NYT: Medvedev Admits Disappointments in His Presidency (and touts his successes)
During a two-hour interview on Russian television on Thursday, President Dmitri A. Medvedev admitted disappointment over some of the goals of his four-year presidency, saying that his anticorruption drive was stymied because officials are a corporation, and they do not want anyone to meddle in their affairs.
Mr. Medvedev also defended his record as president, offering the antigovernment protests last winter as evidence that Russia had become freer. He said his political partnership with Vladimir V. Putin, who will take the presidency on May 7, would remain in place for a long time.

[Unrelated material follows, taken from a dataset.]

First-principles data

According to LDA on r2SCAN+rVV10 geometries, an unsupported 5-cation-layer (111) slab cleaved from ferroelectric o-ZrO2 (Pca21) (polar along c, added OH⁻/H⁺ ion pairs at 1 per 46 Å² cell, anion on the positive face and cation on the negative) (remark: not checked against measurements) has a surface energy γ (mean of both faces, relative to the crystal and free H2O at 0 K) of 1.10 J/m², an energy measured from the monoclinic (P21/c) bulk and a reservoir of free H2O at 0 K of 353.4 meV per cation, a ΔE_bulk of the parent phase relative to the m-phase (P21/c) of 40.1 meV per cation and an energy of reaction of the pristine film with H2O, per charge pair formed on its faces (negative if exothermic) of -2.495 eV.
According to one-shot HSE06 on r2SCAN+rVV10 orbitals and geometries, a free-standing (101) film of 8 cation layers cut from polar orthorhombic (Pca21) HfO2 (polar axis c, with 1 × (F⁻ added on the positive face and O replaced by F on the negative face) per 36 Å² cell) (remark: not checked against measurements) has a surface energy γ (mean of both faces, relative to the crystal and free HF and H2O at 0 K) of 1.03 J/m², an energy measured from bulk monoclinic (P21/c) and reservoirs of free HF and H2O at 0 K of 364.1 meV per cation, a ΔE_bulk of the parent phase relative to the m-phase (P21/c) of 71.9 meV per cation, a formation energy per surface charge pair from the bare film and HF, with H2O as byproduct (negative values are favorable) of -4.099 eV and a change in ionization potential relative to the bare film (from the bulk VBM, averaged over both surfaces) of 0.61 eV.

Mr. Putins return has cast the so-called tandem between the two men into doubt. Mr. Medvedev, by far the weaker figure, has been promised the post of prime minister, though in Mr. Putins first two terms as president, from 2000 to 2008, his prime ministers were neither influential nor long-serving.
The result was an occasionally unvarnished exchange. Though Mr. Medvedev said censorship was illegal in Russia, the television host Aleksei Pivovarov contradicted him, saying that as an employee of one of Russias three major channels, he routinely confronted limitations that do not allow me to carry out my professional duties fully. Another reporter asked Mr. Medvedev if he understood that political dissenters in Russia are ready to go to the most extreme lengths, and asked if he had experienced the feeling of despair amid the political turmoil of recent months.
http://www.nytimes.com/2012/04/27/world/europe/dmitri-medvedev-admits-disappointments-in-his-presidency.html?_r=1
Interesting that he admits that his anti-corruption drive was ineffective. He at least seems to believe that Russia is freer and censorship is less than when he took office though those assessments will be disputed by many.